I need to give up my last ounce, to give everything I have, not out of my abundance, but out of my poverty.

"And he looked up, and saw the rich men casting their gifts into the treasury. And he saw also a certain poor widow casting in thither two mites. And he said, Of a truth I say unto you, that this poor widow hath cast in more than they all: For all these have of their abundance cast in unto the offerings of God: but she of her penury hath cast in all the living that she had." (Luke 21:1–4)

I need to give everything I have to those around me. All of my time, all of my thought, all of my energy.

"He may not see at once that he has barely scratched a limitless lode which will pay dividends only if he mines if for the rest of his life and insists on giving away the entire product." (129:0)

This is the fate of the servant who does not invest the gifts of his master but tries to hold onto them out of fear that God will not provide:

"For unto every one that hath shall be given, and he shall have abundance: but from him that hath not shall be taken away even that which he hath.
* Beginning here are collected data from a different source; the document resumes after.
Relaxed structures from a DFT study of a free-standing 1.98 nm thick (110) film of CuAl2 (I4/mcm); 19 atomic layers, both faces Al-terminated and cut 0.77 Å above the next Cu layer

They can include metastable forms, forms that only their symmetry keeps from distorting, and reference structures, such as a clean host or a free molecule. Many lattices were held, and may come from another functional.

A film (18 Al and 10 Cu atoms), relaxed in PBEsol:
28
Lattice="4.7938 0 0 2.3969 4.2391 0 0 0 33.5" pbc="T T F"
Al 4.794 2.12 7.73
Cu 1.198 0 8.257
Cu 3.595 0 8.257
Al 2.397 2.12 8.969
Al 4.794 0.745 10.377
Al 4.794 3.494 10.377
Al 2.397 2.12 11.679
Cu 1.198 0 12.497
Cu 3.595 0 12.497
Al 4.794 2.12 13.274
Al 2.397 0.772 14.618
Al 2.397 3.467 14.618
Al 4.794 2.12 15.988
Cu 1.198 0 16.75
Cu 3.595 0 16.75
Al 2.397 2.12 17.512
Al 4.794 0.772 18.882
Al 4.794 3.467 18.882
Al 2.397 2.12 20.226
Cu 1.198 0 21.003
Cu 3.595 0 21.003
Al 4.794 2.12 21.821
Al 2.397 0.745 23.123
Al 2.397 3.494 23.123
Al 4.794 2.12 24.531
Cu 1.198 0 25.243
Cu 3.595 0 25.243
Al 2.397 2.12 25.77

A film (18 Al and 10 Cu atoms), relaxed in r2SCAN:
28
Lattice="4.7938 0 0 2.3969 4.2391 0 0 0 33.5" pbc="T T F"
Al 4.794 2.12 7.808
Cu 1.198 0 8.292
Cu 3.595 0 8.292
Al 2.397 2.12 9.004
Al 4.794 0.748 10.406
Al 4.794 3.491 10.406
Al 2.397 2.12 11.725
Cu 1.198 0 12.518
Cu 3.595 0 12.518
Al 4.794 2.12 13.283
Al 2.397 0.774 14.629
Al 2.397 3.465 14.629
Al 4.794 2.12 15.984
Cu 1.198 0 16.75
Cu 3.595 0 16.75
Al 2.397 2.12 17.516
Al 4.794 0.774 18.871
Al 4.794 3.465 18.871
Al 2.397 2.12 20.217
Cu 1.198 0 20.982
Cu 3.595 0 20.982
Al 4.794 2.12 21.775
Al 2.397 0.748 23.094
Al 2.397 3.491 23.094
Al 4.794 2.12 24.496
Cu 1.198 0 25.208
Cu 3.595 0 25.208
Al 2.397 2.12 25.692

And cast ye the unprofitable servant into outer darkness: there shall be weeping and gnashing of teeth." (Matthew 25:29–30)

As soon as the flow out of me starts, as soon as the tap at the bottom of the pipe is turned on, gravity does its work, and heaven comes down to earth through me.
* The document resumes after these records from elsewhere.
Se -8.452 -4.88 -3.522
Ca -4.212 -2.449 -1.762
Ca -10.569 1.221 -1.752
Ca -10.564 -6.13 -1.739
Ca -16.901 -2.447 -1.729
Ca -12.677 -2.441 -1.745
Ca -8.448 -2.437 -1.742
Ca -6.331 1.202 -1.739
Se -10.568 -3.669 0.001
Se -12.677 0 0.001

One Au vacancy (Au13Ca28Se21, charge +4, atomic moments summing to 0.3 μB), relaxed in r2SCAN:
62
Lattice="-8.4624 -7.3286 0 -10.5779 3.6643 0 0 0 -15.0356" pbc="T T T"
Se -14.785 -3.674 -15.026
Se -6.328 -3.666 -15.032
Se -8.446 -0.008 -15.029
Se -4.214 -0.013 -15.025
Se -10.565 3.649 -15.028
Ca -12.676 -4.9 -13.301
Ca -8.452 -4.898 -13.316
Ca -14.788 -1.216 -13.304
Ca -10.562 -1.219 -13.31
Ca -6.323 -1.233 -13.297
Ca -2.101 -1.234 -13.29
Ca -8.445 2.424 -13.305
Se -16.905 -2.464 -11.473
Se -8.449 -2.461 -11.458
Se -10.579 -6.12 -11.443
Se -4.184 -2.454 -11.402
Se -12.681 -2.405 -11.439
Se -10.553 1.194 -11.416
Se -6.321 1.186 -11.427
Ca -14.759 -3.692 -9.842
Ca -10.615 -3.652 -9.85
Ca -6.314 -3.682 -9.841
Ca -8.435 -0.038 -9.757
Ca -10.571 3.649 -9.84
Ca -12.645 0.031 -9.657
Ca -4.23 -0.036 -9.684
Au -12.587 -5.054 -7.574
Au -6.581 -1.462 -7.563
Au -2.141 -1.002 -7.597
Au -10.026 -5.662 -7.508
Au -7.371 -5.52 -7.505
Au -16.713 -4.186 -7.517
Au -8.633 -3.207 -7.514
Au -12.731 -2.291 -7.453
Au -15.298 -1.707 -7.518
Au -10.296 -1.214 -7.548
Au -6.548 1.185 -7.464
Au -10.34 1.434 -7.45
Au -4.197 -2.685 -7.427
Ca -4.254 -0.052 -5.362
Ca -12.66 0.017 -5.347
Ca -8.452 0.032 -5.264
Ca -8.459 -7.325 -5.18
Ca -14.739 -3.696 -5.178
Ca -10.592 -3.654 -5.18
Ca -6.321 -3.674 -5.182
Se -12.672 -4.941 -3.583
Se -14.771 -1.227 -3.581
Se -10.569 -1.2 -3.601
Se -6.341 -1.213 -3.605
Se -2.13 -1.23 -3.623
Se -8.441 2.446 -3.564
Se -8.452 -4.88 -3.543
Ca -10.565 -6.131 -1.722
Ca -16.903 -2.448 -1.709
Ca -12.674 -2.442 -1.726
Ca -8.449 -2.438 -1.722
Ca -4.214 -2.447 -1.737
Ca -10.57 1.217 -1.729
Ca -6.332 1.202 -1.716
Se -10.568 -3.671 0
Se -12.679 -0.002 0

One Se vacancy (Au14Ca28Se20, charge +2), relaxed in r2SCAN:
62
Lattice="-8.4624 -7.3286 0 -10.5779 3.6643 0 0 0 -15.0356" pbc="T T T"
Se -14.752 -3.692 -15.001
Se -4.286 -0.035 -14.999
Se -8.469 0.065 -14.999
Ca -8.461 -4.887 -13.363
Ca -12.694 -4.901 -13.285
Ca -2.108 -1.256 -13.319
Ca -14.783 -1.202 -13.316
Ca -10.613 -1.21 -13.314
Ca -6.355 -1.214 -13.283
Ca -8.453 2.449 -13.281
Se -10.575 -6.149 -11.664
Se -16.895 -2.423 -11.659
Se -8.49 -2.428 -11.664
Se -12.711 -2.441 -11.601
Se -4.217 -2.435 -11.596
Se -10.578 1.208 -11.595
Se -6.35 1.22 -11.547
Ca -10.577 -3.737 -10.012
Ca -18.98 -3.635 -9.994
Ca -6.397 -3.625 -9.999
Ca -14.816 -3.647 -9.865
Ca -12.694 -0.004 -9.853
Ca -8.478 -0.022 -9.861
Ca -4.209 -0.002 -9.865
Au -8.453 -4.877 -8.242
Au -12.621 -4.87 -8.076
Au -10.576 -1.446 -8.147
Au -6.362 -1.261 -8.051
Au -15.001 -1.13 -8.126
Au -1.936 -1.097 -8.11
Au -8.495 2.491 -8.051
Au -12.887 -2.357 -6.999
Au -4.071 -2.324 -7.007
Au -10.563 1.002 -7.028
Au -6.336 1.24 -6.948
Au -10.485 -6.02 -6.807
Au -8.452 -2.54 -6.82
Au -17.042 -2.399 -6.798
Ca -10.822 -3.503 -5.305
Ca -6.104 -3.518 -5.309
Ca -10.587 3.371 -5.316
Ca -14.873 -3.657 -5.138
Ca -12.697 0.006 -5.118
Ca -8.421 -0.041 -5.15
Ca -4.2 0.066 -5.149
Se -12.657 -4.864 -3.419
Se -6.347 -1.255 -3.422
Se -14.856 -1.216 -3.418
Se -10.552 -1.247 -3.421
Se -2.099 -1.176 -3.423
Se -8.493 2.464 -3.419
Ca -4.242 -2.462 -1.703
Ca -12.668 -2.437 -1.704
Ca -10.595 1.246 -1.703
Ca -6.346 1.222 -1.711
Ca -10.75 -6.2 -1.581
Ca -16.761 -2.543 -1.583
Ca -8.455 -2.244 -1.584
Se -8.463 -7.286 -0.068
Se -10.54 -3.681 -0.069
Se -6.382 -3.684 -0.067
Se -12.696 0.001 -0.019

One interstitial Ca atom (Au14Ca29Se21, charge +2), relaxed in r2SCAN:
64
Lattice="-8.4624 -7.3286 0 -10.5779 3.6643 0 0 0 -15.0356" pbc="T T T"
Ca -14.809 -1.212 -13.768
Ca -12.691 -4.912 -13.39
Ca -8.484 -4.875 -13.392
Ca -10.572 -1.197 -13.388
Ca -6.373 -1.229 -13.398
Ca -2.088 -1.206 -13.394
Ca -8.447 2.426 -13.392
Se -10.569 -6.114 -11.676
Se -16.967 -2.47 -11.66
Se -12.658 -2.464 -11.658
Se -8.496 -2.446 -11.657
Se -4.238 -2.408 -11.684
Se -10.56 1.248 -11.653
Se -6.334 1.182 -11.666
Ca -14.813 -1.222 -10.695
Ca -10.609 -3.711 -9.962
Ca -8.465 -0.009 -10.008
Ca -4.181 -0.023 -9.982
Ca -8.472 -7.29 -9.947
Ca -14.835 -4.142 -9.616
Ca -6.74 -3.398 -9.583
Ca -12.267 0.199 -9.586
Au -12.565 -4.999 -8.105
Au -8.605 -4.95 -8.061
Au -10.376 -1.342 -8.068
Au -2.101 -1.057 -8.065
Au -6.339 -0.973 -8.073
Au -8.636 2.312 -8.074
Au -14.803 -1.214 -7.966
Au -16.967 -2.496 -6.993
Au -12.634 -2.48 -6.996
Au -4.262 -2.374 -6.976
Au -8.283 -2.503 -6.859
Au -10.722 1.108 -6.869
Au -6.362 1.413 -6.83
Au -10.594 -6.095 -6.652
Ca -6.3 -3.707 -5.079
Ca -14.788 -3.59 -5.073
Ca -10.55 -3.618 -5.072
Ca -12.756 -0.014 -5.092
Ca -8.456 0.01 -5.141
Ca -4.278 0.017 -5.064
Ca -10.569 3.632 -5.083
Se -12.685 -4.862 -3.424
Se -8.452 -4.889 -3.434
Se -14.807 -1.212 -3.383
Se -10.575 -1.192 -3.447
Se -6.366 -1.226 -3.442
Se -2.128 -1.223 -3.433
Se -8.448 2.443 -3.449
Ca -10.575 -6.104 -1.724
Ca -16.963 -2.463 -1.745
Ca -12.653 -2.456 -1.744
Ca -8.486 -2.435 -1.743
Ca -4.234 -2.39 -1.747
Ca -10.563 1.25 -1.744
Ca -6.339 1.206 -1.741
Se -14.806 -3.699 -0.07
Se -6.384 -3.645 -0.077
Se -12.658 0.025 -0.077
Se -19.027 -3.66 -0.023
Se -10.584 -3.653 -0.021
Se -8.467 0.003 -0.038
Se -4.234 -0.005 -0.022

One interstitial Au atom (Au15Ca28Se21, charge +1), relaxed in r2SCAN:
64
Lattice="-8.4624 -7.3286 0 -10.5779 3.6643 0 0 0 -15.0356" pbc="T T T"
Ca -12.701 -4.885 -13.383
Ca -8.499 -4.859 -13.388
Ca -14.769 -1.211 -13.387
Ca -10.58 -1.214 -13.374
Ca -6.345 -1.227 -13.388
Ca -2.104 -1.219 -13.388
Ca -8.475 2.418 -13.369
Se -16.931 -2.416 -11.865
Se -10.61 -6.093 -11.658
Se -8.478 -2.39 -11.655
Se -4.19 -2.435 -11.662
Se -6.364 1.189 -11.65
Se -12.653 -2.456 -11.647
Se -10.607 1.193 -11.625
Ca -6.342 -3.338 -9.967
Ca -4.243 -0.016 -9.974
Ca -14.477 -3.86 -9.913
Ca -10.511 -3.647 -9.943
Ca -0.338 -0.18 -9.906
Ca -12.714 -0.076 -9.913
Ca -8.505 0.045 -9.898
Au -16.928 -2.481 -9.364
Au -12.477 -4.986 -8.095
Au -8.439 -4.874 -8.124
Au -14.813 -1.289 -8.095
Au -2.295 -1.343 -8.071
Au -10.578 -1.238 -8.088
Au -6.359 -1.073 -8.087
Au -8.444 2.478 -8.015
Au -10.611 1.255 -6.97
Au -10.424 -6.24 -6.86
Au -12.712 -2.512 -6.936
Au -8.424 -2.451 -6.925
Au -4.41 -2.541 -6.877
Au -6.274 1.353 -6.898
Au -16.95 -2.403 -6.586
Ca -12.731 -0.03 -5.151
Ca -8.447 0.035 -5.156
Ca -10.549 -3.696 -5.135
Ca -4.217 -0.017 -5.116
Ca -14.792 -3.633 -5.016
Ca -6.397 -3.645 -4.962
Ca -10.555 3.626 -4.979
Se -10.573 -1.216 -3.483
Se -12.664 -4.898 -3.425
Se -8.499 -4.883 -3.351
Se -2.134 -1.257 -3.422
Se -14.791 -1.2 -3.366
Se -6.349 -1.182 -3.409
Se -8.444 2.412 -3.372
Ca -10.588 -6.119 -1.697
Ca -16.922 -2.444 -1.675
Ca -12.677 -2.438 -1.721
Ca -8.477 -2.424 -1.709
Ca -4.234 -2.434 -1.696
Ca -10.579 1.202 -1.712
Ca -6.333 1.225 -1.699
Se -14.797 -3.669 -0.018
Se -10.593 -3.654 -0.021
Se -6.349 -3.653 -0.022
Se -12.681 0.004 -0.021
Se -8.463 -0.003 -0.014
Se -4.23 0.001 -0.006
Se -0.007 -0.006 -0.023

One interstitial Au atom (Au15Ca28Se21, charge +3), relaxed in r2SCAN:
64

Finally, the last, great mistake is this: I believed that the "pure river of the water of life, clear as crystal" (Revelation 22:1) was the joy itself, the inheritance, that for which I was working, the purpose behind the Steps.

I have learned that the joy is not in the presence of the water of life in me but the flow of that water through me.

Moreover that flow works both ways: as I love, I am loved, not only through the flow of love into me directly from God but as reflected back at me when I work with others. That is what has healed me: the love I have received from others has chiefly been love reflected back at me that I have channelled to them, with God as the original source.

"Show him these things in yourself and they will be reflected back to you from him." (118:2)

As long as I remember that God is the source, I will always be secure, because the love I receive from the world starts with the love I give to the world, and no one can cut off my connection with the source of that love but me.